While primarily designed as a command-line tool, the V2 analyzer can be imported and used programmatically:
from data_flow_tracker_v2 import DataFlowAnalyzerV2
# Create analyzer instance
analyzer = DataFlowAnalyzerV2(source_code, filename, language="python")
analyzer.analyze()
# Get impact analysis
impact = analyzer.track_forward("variable_name")
print(f"Affects {len(impact['affects'])} components")
# Get calculation path
path = analyzer.show_calculation_path("result_var")
print(f"Calculation involves {len(path)} steps")
# Generate explanations
explanation = analyzer.generate_explanation(impact, "impact", "variable_name")
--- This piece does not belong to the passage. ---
0.6667, 0.1795], ["N", 0.3333, 0.1667, 0.1795], ["N", 0.5, 0.5, 0.1795], ["N", 0.6667, 0.8333, 0.1795], ["N", 0.5, 0.0, 0.1795], ["N", 0.6667, 0.3333, 0.1795], ["N", 0.8333, 0.6667, 0.1795], ["N", 0.8333, 0.1667, 0.1795], ["Ga", 0.0, 0.5, 0.2211], ["Ga", 0.1667, 0.8333, 0.2211], ["Ga", 0.0, 0.0, 0.2211], ["Ga", 0.1667, 0.3333, 0.2211], ["Ga", 0.3333, 0.6667, 0.2211], ["Ga", 0.3333, 0.1667, 0.2211], ["Ga", 0.5, 0.5, 0.2211], ["Ga", 0.6667, 0.8333, 0.2211], ["Ga", 0.5, 0.0, 0.2211], ["Ga", 0.6667, 0.3333, 0.2211], ["Ga", 0.8333, 0.6667, 0.2211], ["Ga", 0.8333, 0.1667, 0.2211], ["N", 0.1667, 0.6667, 0.2348], ["N", 0.3333, 1.0, 0.2348], ["N", 0.1667, 0.1667, 0.2348], ["N", 0.3333, 0.5, 0.2348], ["N", 0.5, 0.8333, 0.2348], ["N", 0.5, 0.3333, 0.2348], ["N", 0.6667, 0.6667, 0.2348], ["N", 0.8333, 1.0, 0.2348], ["N", 0.6667, 0.1667, 0.2348], ["N", 0.8333, 0.5, 0.2348], ["N", 0.0, 0.8333, 0.2348], ["N", 1.0, 0.3333, 0.2348], ["H", 0.3333, 1.0, 0.2565], ["H", 0.1667, 0.1667, 0.2565], ["H", 0.3333, 0.5, 0.2565], ["H", 0.5, 0.8333, 0.2565], ["H", 0.6667, 0.6667, 0.2565], ["H", 0.6667, 0.1667, 0.2565], ["H", 0.8333, 0.5, 0.2565], ["H", 0.0, 0.8333, 0.2565], ["H", 1.0, 0.3333, 0.2565], ["O", 0.5129, 0.011, 0.9608], ["O", 0.6352, 0.4287, 0.7949], ["O", 0.7314, 0.585, 0.6889], ["Zr", 0.6796, 0.7533, 0.7662], ["Lu", 0.559, 0.8355, 0.8212], ["Zr", 0.0365, 0.6727, 0.9297], ["O", 0.4952, 0.7326, 0.7487], ["O", 0.2517, 0.7089, 0.7337], ["Zr", 0.736, 0.2063, 0.7156], ["O", 0.9827, 0.5033, 0.6369], ["O", 0.3872, 0.3491, 0.8354], ["O", 0.7064, 0.9321, 0.7874], ["Lu", 0.3163, 0.2178, 0.72], ["Lu", 0.8758, 0.4114, 0.8786], ["O", 0.6825, 0.0272, 0.8785], ["O", 0.8472, 0.2407, 0.9079], ["O", 0.809, 0.6528, 0.6361], ["Zr", 0.2126, 0.7607, 0.8243], ["O", 0.038, 0.0913, 0.8007], ["O", 0.1019, 0.2416, 0.9091], ["O", 0.2368, 0.8276, 0.9075], ["O", 0.8329, 0.5232, 0.9116], ["O", 0.9957, 0.8223, 0.9098], ["O", 0.6752, 0.8682, 0.695], ["Zr", 0.305, 0.69, 0.8876], ["O", 0.3429, 0.5594, 0.91], ["O", 0.4721, 0.3715, 0.9094], ["Lu", 0.0172, 0.3508, 0.9382], ["Lu", 0.686, 0.01, 0.6586], ["Lu", 0.8778, 0.7022, 0.7197], ["O", 0.4923, 0.521, 0.6373], ["O", 0.0205, 0.0185, 0.6361], ["O", 0.3403, 0.8148, 0.6815], ["Zr", 0.666, 0.4932, 0.9347], ["O", 0.3454, 0.6785, 0.9641], ["O", 0.9154, 0.5137, 0.8365], ["Zr", 0.4838, 0.6684, 0.9411], ["Zr", 0.4673, 0.7919, 0.7078], ["Lu", 0.9788, 0.3167, 0.6592], ["O", 0.6664, 0.5904, 0.7448], ["O", 0.3377, 0.1647, 0.9614], ["O", 0.0013, 0.9978, 0.9624], ["Zr", 0.9404, 0.1365, 0.8811], ["Zr", 0.1816, 0.6821, 0.6593], ["Lu", 0.9108, 0.0185, 0.7142], ["O", 0.1015, 0.8602, 0.8366], ["O", 0.6703, 0.6861, 0.9143], ["O", 0.4531, 0.6326, 0.6871], ["O", 0.0549, 0.041, 0.8654], ["O", 0.301, 0.0636, 0.6896], ["O", 0.3023, 0.6371, 0.6345], ["O", 0.1764, 0.8361, 0.9604], ["O", 0.8373, 0.6695, 0.9592], ["Zr", 0.3171, 0.4682, 0.6615], ["Zr", 0.4812, 0.1546, 0.6657], ["O", 0.8369, 0.7501, 0.8031], ["O", 0.8234, 0.1753, 0.6324], ["Zr", 0.8688, 0.8544, 0.9375], ["O", 0.9857, 0.8989, 0.6916], ["O", 0.1104, 0.1519, 0.7328], ["O", 0.2395, 0.4292, 0.7953], ["O", 0.1515, 0.8282, 0.6363], ["Zr", 0.1317, 0.9723, 0.6605], ["Zr", 0.6395, 0.3974, 0.7487], ["O", 0.5777, 0.0568, 0.6936], ["Zr", 0.539, 0.0764, 0.8631], ["Zr", 0.4246, 0.4277, 0.7973], ["Zr", 0.6745, 0.0561, 0.9273], ["Lu", 0.6518, 0.6914, 0.6635], ["O", 0.6067, 0.0591, 0.8223], ["O", 0.3519, 0.8818, 0.8578], ["O", 0.5167, 0.0837, 0.9096], ["O", 0.1544, 0.3343, 0.6356], ["O", 0.8604, 0.1466, 0.688], ["O", 0.8287, 0.1724, 0.9596], ["Zr", 0.3454, 0.0004, 0.9386], ["Zr", 0.9625, 0.9372, 0.8252], ["O", 0.0841, 0.5481, 0.9048], ["O", 0.6775, 0.833, 0.961], ["O", 0.5146, 0.0306, 0.6381], ["O", 0.8554, 0.8567, 0.7443], ["O", 0.0112, 0.6557, 0.687], ["O", 0.3758, 0.7973, 0.7994], ["Zr", 0.2834, 0.6265, 0.7675], ["O", 0.1963, 0.6097, 0.8502], ["O", 0.6527, 0.2923, 0.864], ["O", 0.7858, 0.903, 0.8484], ["O", 0.3286, 0.1378, 0.6378], ["O", 0.4189, 0.3297, 0.7596], ["O", 0.6504, 0.3329, 0.6422], ["O", 0.5698, 0.2849, 0.7103], ["O", 0.6614, 0.3591, 0.9612], ["Zr", 0.8193, 0.5114, 0.6621], ["O", 0.8385, 0.139, 0.7446], ["O", 0.317, 0.3336, 0.6872], ["O", 0.0105, 0.5212, 0.9606], ["O", 0.5068, 0.5085, 0.9607], ["O", 0.523, 0.8352, 0.9136], ["O", 0.8193, 0.9754, 0.9118], ["Lu", 0.0619, 0.2418, 0.7672], ["O", 0.6633, 0.5457, 0.855], ["Zr", 0.5034, 0.3502, 0.8669], ["Zr", 0.7288, 0.127, 0.785], ["Lu", 0.0487, 0.5282, 0.7193], ["O", 0.6723, 0.8448, 0.6344], ["O", 0.6525, 0.2111, 0.7573], ["Zr", 0.6596, 0.8148, 0.8835], ["O", 0.8546, 0.5066, 0.74], ["O", 0.1207, 0.6138, 0.7937], ["O", 0.5363, 0.638, 0.8], ["O", 0.9704, 0.2953, 0.8573], ["O", 0.1314, 0.4433, 0.7482], ["O", 0.1535, 0.5003, 0.6817], ["O", 0.1843, 0.3329, 0.9612], ["Lu", 0.0609, 0.4308, 0.8214], ["Zr", 0.1851, 0.9636, 0.8775], ["O", 0.8566, 0.3747, 0.6904], ["Zr", 0.7759, 0.5631, 0.8216], ["Zr", 0.2759, 0.2674, 0.9314], ["O", 0.484, 0.7257, 0.8614], ["O", 0.2428, 0.0834, 0.9134], ["O", 0.9128, 0.2706, 0.7956], ["O", 0.3741, 0.1276, 0.8643]]}, "structure_after_r2scan": {"lattice_angstrom": [[9.567, 5.524, 0.0], [-9.567, 5.524, 0.0], [0.0, 0.0, 46.981]], "sites_fractional": [["Ga", 0.9974, 0.5007, 0.5966], ["Ga", 0.1632, 0.8332, 0.5966], ["Ga", 0.9985, 0.0033, 0.597], ["Ga", 0.1639, 0.3325, 0.5947], ["Ga", 0.3314, 0.6641, 0.5961], ["Ga", 0.3292, 0.1645, 0.5984], ["Ga", 0.4986, 0.5013, 0.5973], ["Ga", 0.6654, 0.8349, 0.5964], ["Ga", 0.4968, 0.0033, 0.5985], ["Ga", 0.6619, 0.3318, 0.5998], ["Ga", 0.8298, 0.6674, 0.5968], ["Ga", 0.8283, 0.1659, 0.5945], ["N", 0.1641, 0.6672, 0.5835], ["N", 0.33, 0.9988, 0.5838], ["N", 0.1669, 0.1668, 0.5829], ["N", 0.333, 0.4996, 0.5825], ["N", 0.4969, 0.8359, 0.5842], ["N", 0.4974, 0.3325, 0.585], ["N", 0.6639, 0.6672, 0.5831], ["N", 0.8323, 0.0003, 0.5826], ["N", 0.6608, 0.1686, 0.5834], ["N", 0.828, 0.4975, 0.5842], ["N", 0.9973, 0.8336, 0.5837], ["N", 0.997, 0.335, 0.5826], ["Ga", 0.1663, 0.6669, 0.5419], ["Ga", 0.3334, 0.0001, 0.5423], ["Ga", 0.1672, 0.1664, 0.5418], ["Ga", 0.3339, 0.5001, 0.5415], ["Ga", 0.4997, 0.8344, 0.5424], ["Ga", 0.4999, 0.333, 0.5429], ["Ga", 0.6662, 0.6666, 0.5419], ["Ga", 0.8336, 0.9997, 0.5416], ["Ga", 0.6651, 0.1673, 0.5421], ["Ga", 0.8319, 0.4989, 0.5425], ["Ga", 0.9996, 0.8334, 0.5421], ["Ga", 0.9997, 0.3339, 0.5415], ["N", 0.0, 0.5, 0.5283], ["N", 0.1667, 0.8333, 0.5283], ["N", 0.0, 0.0, 0.5283], ["N", 0.1667, 0.3333, 0.5283], ["N", 0.3333, 0.6667, 0.5283], ["N", 0.3333, 0.1667, 0.5283], ["N", 0.5, 0.5, 0.5283], ["N", 0.6667, 0.8333, 0.5283], ["N", 0.5, 0.0, 0.5283], ["N", 0.6667, 0.3333, 0.5283], ["N", 0.8333, 0.6667, 0.5283], ["N", 0.8333, 0.1667, 0.5283], ["Ga", 0.0, 0.5, 0.4866], ["Ga", 0.1667, 0.8333, 0.4866], ["Ga", 0.0, 0.0, 0.4866], ["Ga", 0.1667, 0.3333, 0.4866], ["Ga", 0.3333, 0.6667, 0.4866], ["Ga", 0.3333, 0.1667, 0.4866], ["Ga", 0.5, 0.5, 0.4866], ["Ga", 0.6667, 0.8333, 0.4866], ["Ga", 0.5, 0.0, 0.4866], ["Ga", 0.6667, 0.3333, 0.4866], ["Ga", 0.8333, 0.6667, 0.4866], ["Ga", 0.8333, 0.1667, 0.4866], ["N", 0.1667, 0.6667, 0.473], ["N", 0.3333, 1.0, 0.473], ["N", 0.1667, 0.1667, 0.473], ["N", 0.3333, 0.5, 0.473], ["N", 0.5, 0.8333, 0.473], ["N", 0.5, 0.3333, 0.473], ["N", 0.6667, 0.6667, 0.473], ["N", 0.8333, 1.0, 0.473], ["N", 0.6667, 0.1667, 0.473], ["N", 0.8333, 0.5, 0.473], ["N", 0.0, 0.8333, 0.473], ["N", 1.0, 0.3333, 0.473], ["Ga", 0.1667, 0.6667, 0.4314], ["Ga", 0.3333, 1.0, 0.4314], ["Ga", 0.1667, 0.1667, 0.4314], ["Ga", 0.3333, 0.5, 0.4314], ["Ga", 0.5, 0.8333, 0.4314], ["Ga", 0.5, 0.3333, 0.4314], ["Ga", 0.6667, 0.6667, 0.4314], ["Ga", 0.8333, 1.0, 0.4314], ["Ga", 0.6667, 0.1667, 0.4314], ["Ga", 0.8333, 0.5, 0.4314], ["Ga", 0.0, 0.8333, 0.4314], ["Ga", 1.0, 0.3333, 0.4314], ["N", 0.0, 0.5, 0.4177], ["N", 0.1667, 0.8333, 0.4177], ["N", 0.0, 0.0, 0.4177], ["N", 0.1667, 0.3333, 0.4177], ["N", 0.3333, 0.6667, 0.4177], ["N", 0.3333, 0.1667, 0.4177], ["N", 0.5, 0.5, 0.4177], ["N", 0.6667, 0.8333, 0.4177], ["N", 0.5, 0.0, 0.4177], ["N", 0.6667, 0.3333, 0.4177], ["N", 0.8333, 0.6667, 0.4177], ["N", 0.8333, 0.1667, 0.4177], ["Ga", 0.0, 0.5, 0.3761], ["Ga", 0.1667, 0.8333, 0.3761], ["Ga", 0.0, 0.0, 0.3761], ["Ga", 0.1667, 0.3333, 0.3761], ["Ga", 0.3333, 0.6667, 0.3761], ["Ga", 0.3333, 0.1667, 0.3761], ["Ga", 0.5, 0.5, 0.3761], ["Ga", 0.6667, 0.8333, 0.3761], ["Ga", 0.5,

print(explanation)Data Flow Tracker V2 transforms code analysis from simple dependency tracking into comprehensive code intelligence. Its five analysis modes provide different lenses for understanding code behavior:
- Use Impact Analysis for safety and refactoring decisions
- Use Calculation Paths for algorithm understanding and debugging
- Use State Tracking for type safety and data transformation analysis
- Use Natural Language Explanations for documentation and teaching
- Use HTML Visualization for interactive exploration and formal reports
The tool scales from quick single-variable checks to comprehensive codebase analysis, making it valuable for developers, code reviewers, and technical writers working with complex codebases.